- **Given passage**:
Re: Indexing large files? - No answers yet...

Glen Newton Fri, 11 Sep 2009 07:44:10 -0700

Paul,

I saw your last post and now understand the issues you face.


I don't think there has been any effort to produce a
reduced-memory-footprint configurable (RMFC) Lucene. With the many
mobile devices, embedded and other reduced memory devices, should this
perhaps be one of the areas the Lucene community looks in to?

-Glen

2009/9/11  <[email protected]>:
> Thanks Glen!
>
> I will take at your project.  Unfortunately I will only have 512 MB to 1024 
> MB to work with as Lucene is only one component in a larger software system 
> running on one machine.  I agree with you on the C\C++ comment.  That is what 
> I would normally use for memory intense software.  It turns out that the 
> larger file you want to index is the larger the heap space you will need.

- **Problem statement**:
Using the message thread about indexing large files, answer these questions.
1. How much memory will the writer of the quoted message have to work with?
2. What does the abbreviation RMFC stand for?
3. According to the quoted message, what happens to the heap space needed as the file to be indexed gets larger?

- **Supplied data**:
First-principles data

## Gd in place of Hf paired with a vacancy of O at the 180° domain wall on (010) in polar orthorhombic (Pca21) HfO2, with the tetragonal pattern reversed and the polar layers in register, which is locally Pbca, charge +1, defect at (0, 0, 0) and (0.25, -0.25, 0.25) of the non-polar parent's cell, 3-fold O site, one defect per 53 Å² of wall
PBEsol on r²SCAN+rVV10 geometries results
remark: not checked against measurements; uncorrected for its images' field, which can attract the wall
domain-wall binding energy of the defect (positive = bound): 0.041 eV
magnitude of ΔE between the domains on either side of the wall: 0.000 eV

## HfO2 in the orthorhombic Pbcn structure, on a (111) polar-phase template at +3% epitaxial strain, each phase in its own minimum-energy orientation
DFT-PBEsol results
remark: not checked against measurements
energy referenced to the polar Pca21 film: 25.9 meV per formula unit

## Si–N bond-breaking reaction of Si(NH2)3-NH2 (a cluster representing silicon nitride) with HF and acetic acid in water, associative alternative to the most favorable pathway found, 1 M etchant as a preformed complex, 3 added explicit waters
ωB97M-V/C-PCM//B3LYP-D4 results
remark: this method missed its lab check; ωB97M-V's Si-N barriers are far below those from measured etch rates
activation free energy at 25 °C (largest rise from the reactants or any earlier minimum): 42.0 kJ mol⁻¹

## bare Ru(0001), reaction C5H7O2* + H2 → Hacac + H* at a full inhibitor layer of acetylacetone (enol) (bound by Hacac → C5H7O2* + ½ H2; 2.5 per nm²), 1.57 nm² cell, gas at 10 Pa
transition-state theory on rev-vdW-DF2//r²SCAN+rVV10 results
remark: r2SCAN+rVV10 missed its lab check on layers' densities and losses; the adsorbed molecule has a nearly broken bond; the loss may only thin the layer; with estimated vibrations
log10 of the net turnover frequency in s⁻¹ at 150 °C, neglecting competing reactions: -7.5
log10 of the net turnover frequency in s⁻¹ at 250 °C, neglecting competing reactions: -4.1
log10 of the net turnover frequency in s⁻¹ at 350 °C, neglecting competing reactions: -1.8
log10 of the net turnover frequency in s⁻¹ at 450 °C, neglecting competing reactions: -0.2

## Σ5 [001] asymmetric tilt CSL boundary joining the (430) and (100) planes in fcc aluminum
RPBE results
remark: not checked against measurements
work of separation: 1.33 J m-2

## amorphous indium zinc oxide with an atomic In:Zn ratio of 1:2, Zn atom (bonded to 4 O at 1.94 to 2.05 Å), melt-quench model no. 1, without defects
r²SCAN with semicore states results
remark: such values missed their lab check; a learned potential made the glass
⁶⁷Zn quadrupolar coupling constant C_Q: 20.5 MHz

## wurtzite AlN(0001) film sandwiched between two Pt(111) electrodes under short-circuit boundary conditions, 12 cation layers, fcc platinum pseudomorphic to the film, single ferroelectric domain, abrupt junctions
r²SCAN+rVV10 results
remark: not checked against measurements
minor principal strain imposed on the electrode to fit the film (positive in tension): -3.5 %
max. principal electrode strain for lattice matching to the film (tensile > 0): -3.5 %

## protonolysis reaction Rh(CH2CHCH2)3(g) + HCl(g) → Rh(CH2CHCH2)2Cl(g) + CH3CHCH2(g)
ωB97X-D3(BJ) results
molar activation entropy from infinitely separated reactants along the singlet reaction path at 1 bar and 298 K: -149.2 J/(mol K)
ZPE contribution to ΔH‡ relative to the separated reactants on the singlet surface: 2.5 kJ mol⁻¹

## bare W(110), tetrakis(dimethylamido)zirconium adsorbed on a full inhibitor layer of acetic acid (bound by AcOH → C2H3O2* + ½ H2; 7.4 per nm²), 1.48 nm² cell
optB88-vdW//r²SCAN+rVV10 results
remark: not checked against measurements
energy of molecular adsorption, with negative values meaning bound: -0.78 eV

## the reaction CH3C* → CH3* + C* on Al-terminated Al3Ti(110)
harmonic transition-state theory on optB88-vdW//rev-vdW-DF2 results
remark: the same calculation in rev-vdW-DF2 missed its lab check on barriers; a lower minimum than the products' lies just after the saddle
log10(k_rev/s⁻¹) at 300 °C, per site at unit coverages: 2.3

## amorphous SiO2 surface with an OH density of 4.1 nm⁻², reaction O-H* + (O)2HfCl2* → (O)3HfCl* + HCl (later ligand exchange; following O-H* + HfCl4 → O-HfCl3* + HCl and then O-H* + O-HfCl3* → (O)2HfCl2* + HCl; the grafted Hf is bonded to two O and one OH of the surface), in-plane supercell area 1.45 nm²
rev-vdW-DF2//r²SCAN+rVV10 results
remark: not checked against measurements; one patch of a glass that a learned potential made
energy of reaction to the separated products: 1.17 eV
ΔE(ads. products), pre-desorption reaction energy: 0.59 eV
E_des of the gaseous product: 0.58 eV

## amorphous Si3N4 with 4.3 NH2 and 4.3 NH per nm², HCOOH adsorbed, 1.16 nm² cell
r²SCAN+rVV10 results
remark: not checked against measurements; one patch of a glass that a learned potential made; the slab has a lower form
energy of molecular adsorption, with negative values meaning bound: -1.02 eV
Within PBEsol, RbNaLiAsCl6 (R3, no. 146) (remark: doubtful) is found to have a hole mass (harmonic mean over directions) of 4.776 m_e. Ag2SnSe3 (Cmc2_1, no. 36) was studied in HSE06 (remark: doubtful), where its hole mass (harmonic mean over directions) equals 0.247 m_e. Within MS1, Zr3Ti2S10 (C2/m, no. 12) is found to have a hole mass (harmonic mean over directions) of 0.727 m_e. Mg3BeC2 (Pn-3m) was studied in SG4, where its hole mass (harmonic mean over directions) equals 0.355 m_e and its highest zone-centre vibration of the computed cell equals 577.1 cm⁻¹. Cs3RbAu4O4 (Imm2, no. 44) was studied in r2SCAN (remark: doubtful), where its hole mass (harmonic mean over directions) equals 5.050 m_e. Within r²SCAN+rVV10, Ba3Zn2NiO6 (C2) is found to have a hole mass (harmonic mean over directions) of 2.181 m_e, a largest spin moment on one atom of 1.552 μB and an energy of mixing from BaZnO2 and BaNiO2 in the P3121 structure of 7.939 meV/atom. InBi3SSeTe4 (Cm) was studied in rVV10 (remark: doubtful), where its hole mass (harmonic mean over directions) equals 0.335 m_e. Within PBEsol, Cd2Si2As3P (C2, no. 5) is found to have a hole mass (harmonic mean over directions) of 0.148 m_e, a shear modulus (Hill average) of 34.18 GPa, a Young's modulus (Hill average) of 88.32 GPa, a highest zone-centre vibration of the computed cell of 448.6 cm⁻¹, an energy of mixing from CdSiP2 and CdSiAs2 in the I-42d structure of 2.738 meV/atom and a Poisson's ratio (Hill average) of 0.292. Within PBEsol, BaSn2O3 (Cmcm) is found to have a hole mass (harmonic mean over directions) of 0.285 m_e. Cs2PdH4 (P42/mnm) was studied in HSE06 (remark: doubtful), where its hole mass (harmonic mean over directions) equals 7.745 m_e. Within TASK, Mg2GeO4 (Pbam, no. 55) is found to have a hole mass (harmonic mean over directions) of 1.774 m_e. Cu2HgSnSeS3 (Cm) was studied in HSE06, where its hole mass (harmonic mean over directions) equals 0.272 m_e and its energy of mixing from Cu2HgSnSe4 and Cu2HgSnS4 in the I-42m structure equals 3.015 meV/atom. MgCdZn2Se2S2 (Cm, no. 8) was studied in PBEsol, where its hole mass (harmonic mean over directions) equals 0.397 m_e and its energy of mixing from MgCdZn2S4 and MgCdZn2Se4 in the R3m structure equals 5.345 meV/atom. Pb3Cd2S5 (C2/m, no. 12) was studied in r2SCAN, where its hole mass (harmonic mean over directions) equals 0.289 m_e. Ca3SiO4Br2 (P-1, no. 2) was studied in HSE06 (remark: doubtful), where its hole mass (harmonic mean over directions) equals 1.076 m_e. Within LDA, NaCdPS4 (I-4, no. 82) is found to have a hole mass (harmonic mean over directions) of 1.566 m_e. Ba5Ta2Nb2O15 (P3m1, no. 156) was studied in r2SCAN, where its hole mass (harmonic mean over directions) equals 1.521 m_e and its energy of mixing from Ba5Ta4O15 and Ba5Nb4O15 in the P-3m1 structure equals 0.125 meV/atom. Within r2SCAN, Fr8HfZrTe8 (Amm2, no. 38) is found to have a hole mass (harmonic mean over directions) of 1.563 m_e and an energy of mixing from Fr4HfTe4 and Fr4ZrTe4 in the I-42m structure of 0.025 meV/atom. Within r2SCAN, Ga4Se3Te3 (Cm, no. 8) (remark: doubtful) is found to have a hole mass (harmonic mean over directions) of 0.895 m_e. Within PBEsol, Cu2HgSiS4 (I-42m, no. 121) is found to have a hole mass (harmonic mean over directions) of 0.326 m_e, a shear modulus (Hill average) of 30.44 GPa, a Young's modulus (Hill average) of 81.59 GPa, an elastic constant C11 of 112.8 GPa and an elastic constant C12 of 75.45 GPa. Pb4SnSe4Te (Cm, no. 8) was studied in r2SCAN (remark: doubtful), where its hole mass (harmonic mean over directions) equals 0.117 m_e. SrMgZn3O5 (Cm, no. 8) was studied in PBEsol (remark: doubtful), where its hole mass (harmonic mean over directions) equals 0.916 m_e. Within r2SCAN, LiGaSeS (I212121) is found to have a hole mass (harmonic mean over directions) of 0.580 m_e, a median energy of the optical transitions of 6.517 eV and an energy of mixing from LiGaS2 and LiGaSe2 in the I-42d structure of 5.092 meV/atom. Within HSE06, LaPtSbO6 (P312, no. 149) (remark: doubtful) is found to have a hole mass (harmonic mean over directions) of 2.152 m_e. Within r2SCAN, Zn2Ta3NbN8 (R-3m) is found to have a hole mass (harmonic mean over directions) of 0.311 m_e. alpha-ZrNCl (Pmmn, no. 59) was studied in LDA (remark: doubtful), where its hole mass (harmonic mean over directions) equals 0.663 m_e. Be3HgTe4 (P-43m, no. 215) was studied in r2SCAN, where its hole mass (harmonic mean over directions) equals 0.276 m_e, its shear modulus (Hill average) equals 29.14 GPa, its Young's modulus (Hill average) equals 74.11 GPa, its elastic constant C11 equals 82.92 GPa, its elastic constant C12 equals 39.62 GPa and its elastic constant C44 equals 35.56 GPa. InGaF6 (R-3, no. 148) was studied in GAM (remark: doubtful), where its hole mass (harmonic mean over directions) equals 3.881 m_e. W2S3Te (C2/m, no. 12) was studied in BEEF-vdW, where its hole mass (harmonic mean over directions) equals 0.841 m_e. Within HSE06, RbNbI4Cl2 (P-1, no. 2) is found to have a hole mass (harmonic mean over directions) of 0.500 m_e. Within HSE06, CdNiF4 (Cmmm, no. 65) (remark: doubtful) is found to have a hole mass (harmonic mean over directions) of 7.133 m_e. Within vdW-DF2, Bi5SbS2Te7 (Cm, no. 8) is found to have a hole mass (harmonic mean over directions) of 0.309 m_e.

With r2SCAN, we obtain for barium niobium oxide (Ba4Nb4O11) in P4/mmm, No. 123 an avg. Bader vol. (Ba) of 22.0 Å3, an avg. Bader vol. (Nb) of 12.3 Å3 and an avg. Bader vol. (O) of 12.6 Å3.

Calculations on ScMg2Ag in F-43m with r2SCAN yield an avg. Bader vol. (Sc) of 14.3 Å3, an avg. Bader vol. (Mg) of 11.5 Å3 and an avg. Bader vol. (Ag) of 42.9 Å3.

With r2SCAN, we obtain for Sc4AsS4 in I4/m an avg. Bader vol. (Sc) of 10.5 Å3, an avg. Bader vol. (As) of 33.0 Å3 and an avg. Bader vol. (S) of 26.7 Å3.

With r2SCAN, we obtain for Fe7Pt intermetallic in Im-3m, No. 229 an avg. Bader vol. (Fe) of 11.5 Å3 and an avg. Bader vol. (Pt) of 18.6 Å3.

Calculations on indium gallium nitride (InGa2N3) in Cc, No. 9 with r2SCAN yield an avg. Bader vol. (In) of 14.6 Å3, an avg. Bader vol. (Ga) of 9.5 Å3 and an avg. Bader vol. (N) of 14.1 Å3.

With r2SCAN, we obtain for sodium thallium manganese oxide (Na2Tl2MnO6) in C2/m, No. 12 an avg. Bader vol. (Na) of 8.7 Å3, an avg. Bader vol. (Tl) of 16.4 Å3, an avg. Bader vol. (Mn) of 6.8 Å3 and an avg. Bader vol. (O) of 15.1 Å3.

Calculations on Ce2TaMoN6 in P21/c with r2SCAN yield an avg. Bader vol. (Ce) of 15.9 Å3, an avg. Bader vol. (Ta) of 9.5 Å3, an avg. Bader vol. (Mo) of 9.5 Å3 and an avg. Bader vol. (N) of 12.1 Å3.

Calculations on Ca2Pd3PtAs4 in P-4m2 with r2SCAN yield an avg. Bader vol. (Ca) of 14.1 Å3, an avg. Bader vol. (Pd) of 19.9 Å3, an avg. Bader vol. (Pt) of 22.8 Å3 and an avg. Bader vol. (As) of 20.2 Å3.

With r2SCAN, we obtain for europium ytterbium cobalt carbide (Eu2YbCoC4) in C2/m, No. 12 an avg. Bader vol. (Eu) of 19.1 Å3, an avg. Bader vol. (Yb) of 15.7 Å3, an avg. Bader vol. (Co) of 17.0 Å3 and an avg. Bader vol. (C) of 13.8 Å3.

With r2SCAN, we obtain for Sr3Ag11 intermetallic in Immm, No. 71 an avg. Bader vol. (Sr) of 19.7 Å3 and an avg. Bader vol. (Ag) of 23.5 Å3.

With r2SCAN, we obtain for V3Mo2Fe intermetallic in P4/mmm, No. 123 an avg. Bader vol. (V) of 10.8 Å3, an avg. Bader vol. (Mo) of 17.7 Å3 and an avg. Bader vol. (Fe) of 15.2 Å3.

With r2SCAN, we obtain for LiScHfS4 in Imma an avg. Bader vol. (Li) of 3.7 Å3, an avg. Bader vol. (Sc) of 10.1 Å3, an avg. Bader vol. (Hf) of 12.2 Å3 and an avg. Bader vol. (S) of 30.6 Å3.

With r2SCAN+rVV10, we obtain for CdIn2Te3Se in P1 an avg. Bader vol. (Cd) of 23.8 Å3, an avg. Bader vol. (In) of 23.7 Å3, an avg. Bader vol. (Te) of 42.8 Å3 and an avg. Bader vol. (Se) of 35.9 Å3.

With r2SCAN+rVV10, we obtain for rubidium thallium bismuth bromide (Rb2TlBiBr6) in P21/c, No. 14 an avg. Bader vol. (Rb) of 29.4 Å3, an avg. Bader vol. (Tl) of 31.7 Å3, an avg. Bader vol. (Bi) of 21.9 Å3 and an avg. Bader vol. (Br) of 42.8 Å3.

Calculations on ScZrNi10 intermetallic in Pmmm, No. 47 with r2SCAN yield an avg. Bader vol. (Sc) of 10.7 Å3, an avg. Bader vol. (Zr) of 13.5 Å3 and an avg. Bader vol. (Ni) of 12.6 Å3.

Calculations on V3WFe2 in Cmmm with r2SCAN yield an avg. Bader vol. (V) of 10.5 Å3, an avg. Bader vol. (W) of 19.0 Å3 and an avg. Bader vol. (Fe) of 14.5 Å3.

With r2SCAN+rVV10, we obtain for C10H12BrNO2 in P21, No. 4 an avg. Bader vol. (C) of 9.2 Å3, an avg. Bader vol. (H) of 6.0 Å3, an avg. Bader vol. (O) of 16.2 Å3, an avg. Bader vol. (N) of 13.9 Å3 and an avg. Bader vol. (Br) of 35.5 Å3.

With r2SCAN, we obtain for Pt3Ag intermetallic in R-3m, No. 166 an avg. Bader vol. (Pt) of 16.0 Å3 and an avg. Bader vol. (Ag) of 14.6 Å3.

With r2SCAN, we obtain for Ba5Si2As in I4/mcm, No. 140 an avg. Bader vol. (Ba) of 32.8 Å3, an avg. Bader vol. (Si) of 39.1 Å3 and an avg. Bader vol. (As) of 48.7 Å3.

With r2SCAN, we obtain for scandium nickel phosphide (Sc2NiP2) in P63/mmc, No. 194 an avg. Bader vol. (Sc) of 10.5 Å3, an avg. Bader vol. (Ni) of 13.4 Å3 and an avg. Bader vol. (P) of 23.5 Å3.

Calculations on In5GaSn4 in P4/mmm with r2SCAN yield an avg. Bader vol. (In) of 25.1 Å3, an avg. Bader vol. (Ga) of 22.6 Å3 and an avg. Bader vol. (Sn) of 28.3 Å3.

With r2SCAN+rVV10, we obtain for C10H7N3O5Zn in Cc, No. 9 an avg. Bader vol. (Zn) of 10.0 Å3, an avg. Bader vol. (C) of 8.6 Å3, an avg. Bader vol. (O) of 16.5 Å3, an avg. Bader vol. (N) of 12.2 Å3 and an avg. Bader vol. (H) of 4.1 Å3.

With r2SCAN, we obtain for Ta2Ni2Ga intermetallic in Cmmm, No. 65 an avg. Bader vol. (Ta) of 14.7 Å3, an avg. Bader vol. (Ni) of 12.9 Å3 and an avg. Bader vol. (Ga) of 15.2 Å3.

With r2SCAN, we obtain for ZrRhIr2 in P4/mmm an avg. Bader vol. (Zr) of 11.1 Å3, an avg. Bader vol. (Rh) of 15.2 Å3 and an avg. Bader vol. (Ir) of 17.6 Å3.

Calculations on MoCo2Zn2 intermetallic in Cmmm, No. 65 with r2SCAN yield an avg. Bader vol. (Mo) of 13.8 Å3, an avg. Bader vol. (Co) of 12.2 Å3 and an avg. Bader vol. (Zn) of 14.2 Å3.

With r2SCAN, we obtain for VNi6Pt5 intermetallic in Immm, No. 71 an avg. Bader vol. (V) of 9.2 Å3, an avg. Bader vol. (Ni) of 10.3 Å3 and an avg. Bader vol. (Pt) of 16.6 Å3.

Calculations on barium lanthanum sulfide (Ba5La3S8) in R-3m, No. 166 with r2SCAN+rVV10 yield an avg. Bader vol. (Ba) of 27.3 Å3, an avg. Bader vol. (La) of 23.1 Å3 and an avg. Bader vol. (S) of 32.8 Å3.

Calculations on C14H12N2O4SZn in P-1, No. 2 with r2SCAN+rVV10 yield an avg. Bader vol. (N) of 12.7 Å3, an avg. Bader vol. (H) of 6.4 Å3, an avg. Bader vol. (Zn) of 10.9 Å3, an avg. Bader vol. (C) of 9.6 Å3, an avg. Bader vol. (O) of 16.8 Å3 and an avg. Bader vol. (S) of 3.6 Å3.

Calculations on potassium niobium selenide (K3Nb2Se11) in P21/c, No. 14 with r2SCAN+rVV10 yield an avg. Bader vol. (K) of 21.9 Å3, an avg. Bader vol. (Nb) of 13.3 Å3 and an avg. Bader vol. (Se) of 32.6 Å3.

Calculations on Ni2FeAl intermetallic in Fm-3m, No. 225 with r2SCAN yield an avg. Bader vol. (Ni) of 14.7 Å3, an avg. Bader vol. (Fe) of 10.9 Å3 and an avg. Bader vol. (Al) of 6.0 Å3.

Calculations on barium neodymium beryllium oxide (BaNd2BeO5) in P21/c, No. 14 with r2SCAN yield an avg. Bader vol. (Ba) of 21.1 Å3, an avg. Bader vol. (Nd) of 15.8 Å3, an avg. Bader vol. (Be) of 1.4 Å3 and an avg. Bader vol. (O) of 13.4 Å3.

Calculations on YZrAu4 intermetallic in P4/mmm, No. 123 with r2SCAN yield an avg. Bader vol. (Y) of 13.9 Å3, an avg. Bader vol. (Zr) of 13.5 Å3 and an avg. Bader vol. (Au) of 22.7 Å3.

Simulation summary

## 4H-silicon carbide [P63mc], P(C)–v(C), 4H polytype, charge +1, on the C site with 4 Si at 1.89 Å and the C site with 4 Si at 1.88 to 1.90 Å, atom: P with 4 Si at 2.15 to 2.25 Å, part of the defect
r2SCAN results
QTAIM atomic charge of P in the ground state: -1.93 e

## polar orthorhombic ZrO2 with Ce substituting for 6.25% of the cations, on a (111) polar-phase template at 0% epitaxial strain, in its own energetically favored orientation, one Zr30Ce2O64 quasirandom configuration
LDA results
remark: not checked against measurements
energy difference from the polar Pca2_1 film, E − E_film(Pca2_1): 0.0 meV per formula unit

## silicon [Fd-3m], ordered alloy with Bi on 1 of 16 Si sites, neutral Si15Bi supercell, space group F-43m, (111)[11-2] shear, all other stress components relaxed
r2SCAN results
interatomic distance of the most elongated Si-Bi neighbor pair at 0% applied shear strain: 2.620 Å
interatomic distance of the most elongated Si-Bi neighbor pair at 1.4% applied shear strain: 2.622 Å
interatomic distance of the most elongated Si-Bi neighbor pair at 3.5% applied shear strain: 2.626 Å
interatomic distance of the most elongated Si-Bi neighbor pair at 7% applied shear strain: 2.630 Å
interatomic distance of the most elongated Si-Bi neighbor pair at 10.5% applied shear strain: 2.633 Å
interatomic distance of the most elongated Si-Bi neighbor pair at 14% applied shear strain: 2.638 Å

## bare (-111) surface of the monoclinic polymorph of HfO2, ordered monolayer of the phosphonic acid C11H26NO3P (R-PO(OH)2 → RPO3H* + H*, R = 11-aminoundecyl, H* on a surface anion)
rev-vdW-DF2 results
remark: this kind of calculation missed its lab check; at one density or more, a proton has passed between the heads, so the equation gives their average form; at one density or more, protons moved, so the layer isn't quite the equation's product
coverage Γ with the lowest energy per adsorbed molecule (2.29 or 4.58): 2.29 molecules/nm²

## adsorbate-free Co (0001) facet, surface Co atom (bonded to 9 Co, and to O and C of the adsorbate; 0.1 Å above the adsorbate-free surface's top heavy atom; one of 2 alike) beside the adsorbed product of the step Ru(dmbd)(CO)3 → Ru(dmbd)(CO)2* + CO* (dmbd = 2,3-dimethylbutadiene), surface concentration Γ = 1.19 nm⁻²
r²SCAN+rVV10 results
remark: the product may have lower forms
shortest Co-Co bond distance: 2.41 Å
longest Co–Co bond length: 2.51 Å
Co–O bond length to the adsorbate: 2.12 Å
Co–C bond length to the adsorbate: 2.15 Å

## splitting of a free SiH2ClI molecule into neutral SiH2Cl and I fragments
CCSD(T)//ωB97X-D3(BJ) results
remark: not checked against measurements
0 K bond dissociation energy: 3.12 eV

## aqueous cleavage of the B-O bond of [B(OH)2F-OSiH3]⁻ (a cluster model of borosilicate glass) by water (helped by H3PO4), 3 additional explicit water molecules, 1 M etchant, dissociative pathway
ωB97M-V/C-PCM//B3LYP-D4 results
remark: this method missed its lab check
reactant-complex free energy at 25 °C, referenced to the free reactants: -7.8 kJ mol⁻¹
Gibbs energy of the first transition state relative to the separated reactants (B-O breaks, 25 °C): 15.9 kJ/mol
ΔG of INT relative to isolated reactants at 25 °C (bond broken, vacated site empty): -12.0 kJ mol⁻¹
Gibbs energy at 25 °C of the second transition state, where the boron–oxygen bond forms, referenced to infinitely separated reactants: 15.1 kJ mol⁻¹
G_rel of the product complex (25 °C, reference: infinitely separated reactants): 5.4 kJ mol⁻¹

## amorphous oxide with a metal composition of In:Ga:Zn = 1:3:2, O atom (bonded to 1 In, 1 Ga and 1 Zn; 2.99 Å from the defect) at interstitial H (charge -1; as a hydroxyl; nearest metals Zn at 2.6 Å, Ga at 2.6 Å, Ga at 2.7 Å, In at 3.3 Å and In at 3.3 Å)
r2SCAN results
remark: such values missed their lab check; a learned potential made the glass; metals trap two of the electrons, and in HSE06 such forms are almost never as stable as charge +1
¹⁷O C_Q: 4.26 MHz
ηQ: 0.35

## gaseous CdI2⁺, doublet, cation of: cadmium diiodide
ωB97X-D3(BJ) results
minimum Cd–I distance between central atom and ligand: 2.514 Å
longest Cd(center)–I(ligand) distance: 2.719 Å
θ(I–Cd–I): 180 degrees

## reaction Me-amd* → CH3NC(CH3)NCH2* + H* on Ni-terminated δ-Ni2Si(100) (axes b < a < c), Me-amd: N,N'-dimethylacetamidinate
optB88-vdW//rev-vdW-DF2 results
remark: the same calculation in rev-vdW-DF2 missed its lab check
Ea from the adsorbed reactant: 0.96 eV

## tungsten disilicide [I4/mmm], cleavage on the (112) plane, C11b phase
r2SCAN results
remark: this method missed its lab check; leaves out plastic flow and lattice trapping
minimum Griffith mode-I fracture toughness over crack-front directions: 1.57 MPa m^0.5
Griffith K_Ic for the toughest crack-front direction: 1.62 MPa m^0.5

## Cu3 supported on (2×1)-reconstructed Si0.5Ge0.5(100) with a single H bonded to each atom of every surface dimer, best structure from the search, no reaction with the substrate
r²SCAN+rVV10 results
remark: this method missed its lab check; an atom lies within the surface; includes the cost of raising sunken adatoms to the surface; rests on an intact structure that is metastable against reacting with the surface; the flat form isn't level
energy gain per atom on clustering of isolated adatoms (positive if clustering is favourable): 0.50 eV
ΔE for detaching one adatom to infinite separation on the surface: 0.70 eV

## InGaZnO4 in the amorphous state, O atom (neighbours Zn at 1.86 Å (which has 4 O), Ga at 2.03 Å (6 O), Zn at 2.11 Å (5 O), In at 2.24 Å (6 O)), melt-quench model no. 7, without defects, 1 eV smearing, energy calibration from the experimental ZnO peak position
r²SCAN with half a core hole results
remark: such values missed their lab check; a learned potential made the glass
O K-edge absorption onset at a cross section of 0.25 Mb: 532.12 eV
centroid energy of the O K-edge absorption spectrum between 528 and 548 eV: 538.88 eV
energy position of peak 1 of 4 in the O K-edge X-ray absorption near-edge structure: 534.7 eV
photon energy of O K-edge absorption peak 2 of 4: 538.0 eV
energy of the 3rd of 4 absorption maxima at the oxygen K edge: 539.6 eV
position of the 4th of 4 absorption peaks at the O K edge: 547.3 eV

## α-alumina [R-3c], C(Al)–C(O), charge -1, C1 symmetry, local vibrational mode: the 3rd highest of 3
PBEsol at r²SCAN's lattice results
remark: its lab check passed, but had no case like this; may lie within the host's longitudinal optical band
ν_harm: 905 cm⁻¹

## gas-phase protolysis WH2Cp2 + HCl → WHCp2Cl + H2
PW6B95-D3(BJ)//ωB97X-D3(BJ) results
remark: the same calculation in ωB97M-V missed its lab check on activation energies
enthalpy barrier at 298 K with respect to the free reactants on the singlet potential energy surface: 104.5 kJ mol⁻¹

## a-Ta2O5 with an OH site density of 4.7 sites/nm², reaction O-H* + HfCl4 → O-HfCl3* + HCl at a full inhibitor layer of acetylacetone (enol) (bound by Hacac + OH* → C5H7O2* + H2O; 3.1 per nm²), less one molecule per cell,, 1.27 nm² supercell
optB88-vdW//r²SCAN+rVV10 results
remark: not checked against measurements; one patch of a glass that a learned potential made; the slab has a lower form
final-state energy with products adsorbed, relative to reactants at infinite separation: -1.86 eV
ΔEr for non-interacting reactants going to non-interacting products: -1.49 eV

- **Task response**:
1. The writer will have 512 MB to 1024 MB to work with.
2. It stands for reduced-memory-footprint configurable.
3. The heap space needed gets larger as well.